If you enjoyed
Out of Africa and
West with the Night, here's another amazing woman's story of her adventurous African life. Rosamond Halsey Carr left her job as a young New York City fashion illustrator in the 1940s to join her hunter-explorer husband in the Belgian Congo; after their divorce, she decided to stay on in neighboring Rwanda as the manager of a flower plantation. For the next 50 years she lived an extraordinary life, witnessing the fall of colonialism, the loss of her friend Dian Fossey, and the relentless clashes between the Hutus and the Tutsis. Although this book includes a poignant insider's account of the events surrounding the horrific 1994 genocide, it also provides a beautiful portrait of the Rwanda that was--and still is. After being evacuated during the genocide, Carr returned to Rwanda and, at age 82, rebuilt her home from the ground up, intent on opening a home for some 100 orphaned children.

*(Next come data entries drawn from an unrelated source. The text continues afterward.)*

{"formula": "orthorhombic FeGaAl(010) surface", "sg": "Pmmm", "xc": "RPBE", "RPBE ΔE_ads(*H) [eV]": -0.62, "ΔE_ads(CH₃) at the RPBE level [eV]": 0.51, "ΔE_H* − ΔE_CH₃* from RPBE [eV]": -1.14}
{"formula": "orthorhombic InSe", "sg": "Pnnm", "xc": "r²SCAN", "crystallographic density Dx [g cm⁻³]": 5.80, "formation energy ΔEcp relative to the most competing phases [meV atom⁻¹]": 36, "atomisation energy per atom [eV per atom]": 3.11, "experimental value": "InSe (phase not stated): density = 5.55 g/cm³"}
{"formula": "V5GaC2", "sg": "Immm", "xc": "r²SCAN", "B0 [GPa]": 230}
{"formula": "Mg4Ir2B3", "sg": "C2/m", "case": "(100) surface", "xc": "RPBE", "RPBE ΔE_ads(*H) [eV]": -0.66, "RPBE ΔE_ads(*O) [eV]": -1.44, "ΔE_H* − ΔE_O* (RPBE) [eV]": 0.78}
{"formula": "Nd2Ir2O7", "sg": "Fd-3m", "case": "(111) surface", "xc": "r²SCAN", "γ_surf [J m-2]": 1.34}
{"formula": "orthorhombic Sr(N₃)₂", "sg": "Fddd", "xc": "r2SCANh", "net spin moment [μ_B/atom]": 0.00}
{"formula": "double perovskite Ca₃WO₆", "xc": "r2SCAN+U", "B0 [GPa]": 132}
{"formula": "Ti7In3", "sg": "C2/m", "xc": "r²SCAN", "B0 [GPa]": 103}
{"formula": "monoclinic LaSbO₄", "sg": "P2₁/c", "xc": "DD-RSH-CAM with spin-orbit coupling", "calculated DD-RSH-CAM minimum direct gap minus fundamental gap [eV]": 0.20}
{"formula": "MgAl10O16", "sg": "R3m", "xc": "r²SCAN", "crystallographic density Dx [g cm⁻³]": 3.65, "formation energy ΔEcp relative to the most competing phases [meV atom⁻¹]": 30, "atomisation energy per atom [eV per atom]": 6.34}
{"formula": "hexagonal GaVO₃", "sg": "P6₃/mmc", "xc": "r2SCAN+U", "formation energy [eV per atom]": -2.29}
{"formula": "HfNb3C4", "sg": "Cmmm", "case": "(021) surface", "xc": "r²SCAN", "γ_surf [J m-2]": 1.66}
{"formula": "orthorhombic ZnBeO₂", "sg": "Pna2₁", "xc": "r2SCAN+rVV10", "crystallographic density Dx [g cm⁻³]": 4.93, "formation energy ΔEcp relative to the most competing phases [meV atom⁻¹]": 22, "atomisation energy per atom [eV per atom]": 5.12}
{"formula": "hexagonal ZrOsGe", "sg": "P6̄2m", "xc": "r²SCAN", "B0 [GPa]": 213}
{"formula": "monoclinic Sr₂InAl₃(001) surface", "sg": "Cm", "xc": "r²SCAN", "remark": "on the SrAl side of (001), N next to Sr, H to Al", "energy of dissociatively adsorbed NH₃ with adjacent fragments, using the r²SCAN functional [eV]": -1.01}
{"formula": "orthorhombic CoTeO₃", "sg": "Pnma", "xc": "r²SCAN", "crystallographic density Dx [g cm⁻³]": 6.50, "formation energy ΔEcp relative to the most competing phases [meV atom⁻¹]": 82, "atomisation energy per atom [eV per atom]": 4.19}
{"formula": "hexagonal ScMg₅", "sg": "P6̄2m", "xc": "r²SCAN", "formation energy [eV per atom]": 0.02}
{"formula": "monoclinic LiPd₃Si₂", "sg": "P2₁/m", "xc": "r²SCAN", "B0 [GPa]": 129}
{"formula": "trigonal Sc₂Rh₃In(112̄0) surface", "sg": "P3̄m1", "xc": "the study of adsorption in HSE06 (starting from r2SCAN's structures)", "ΔE_ads(CO) at the HSE06 level [eV]": -2.062}
{"formula": "tetragonal CdIn₂GeAs₄", "sg": "I4̄2m", "xc": "r2SCAN+rVV10", "B0 [GPa]": 62}
{"formula": "Ti2NbCo3", "sg": "Imma", "xc": "r²SCAN", "B0 [GPa]": 172}
{"formula": "Ti4MoIr3", "sg": "I4/mmm", "case": "(105) surface", "xc": "r²SCAN", "γ_surf [J m-2]": 2.74}
{"formula": "pyrophanite (MnTiO3)", "sg": "R-3", "xc": "r²SCAN", "calculated energy band gap [eV]": 1.91}
{"formula": "hcp Ti", "case": "dilute solid solution of indium", "xc": "r²SCAN", "Ti-site substitutional solution enthalpy of In [eV]": -0.51, "ΔH_sol(In on Ti site) at saturation [eV]": 0.28, "change in supercell volume on replacing one titanium atom with indium [Å3]": 3.6}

Carr's humble tenacity and bold strength animate her historical, cultural, and personal accounts. Arriving in Africa in 1949, she witnesses the traditions of the royal Tutsi dynasty, sails up the Congo to camp in pygmy villages, encounters leopards, mingles with European aristocrats, finds and loses love, and lives through Congo independence and civil war. Her passion for the country and its people makes for a life story that is both tragic and hopeful, and full of interesting details that animate the spirit of Rwanda. --Kathryn True
ROSAMOND HALSEY CARR (1912-2006), American humanitarian and author, was the last of the foreign plantation owners in Rwanda, where she also ran a children's orphanage. She was born in South Orange, New Jersey. In 1942, she married British explorer and filmmaker Kenneth Carr. The Carrs settled in the Belgian Congo in 1949, and after their divorce she settled in Mugongo, Rwanda, to run a plantation growing flowers. In 1994, she was evacuated from Mugongo by Belgian marines during the Rwandan genocide, returning when her security was no longer at risk. She founded the Imbabazi Orphanage later in 1994. She has been featured on CNN, the BBC, and Today. She died in 2006 in Gisenyi, Rwanda, and was buried at Mugongo, her flower farm in the shadow of the Virunga volcanos. The new orphanage building, where her legacy continues, is next to the farm.
ANN HOWARD HALSEY, Rosamond Carr's niece, traveled extensively to Rwanda to work with her aunt on this memoir. She lives in Downington, Pennsylvania.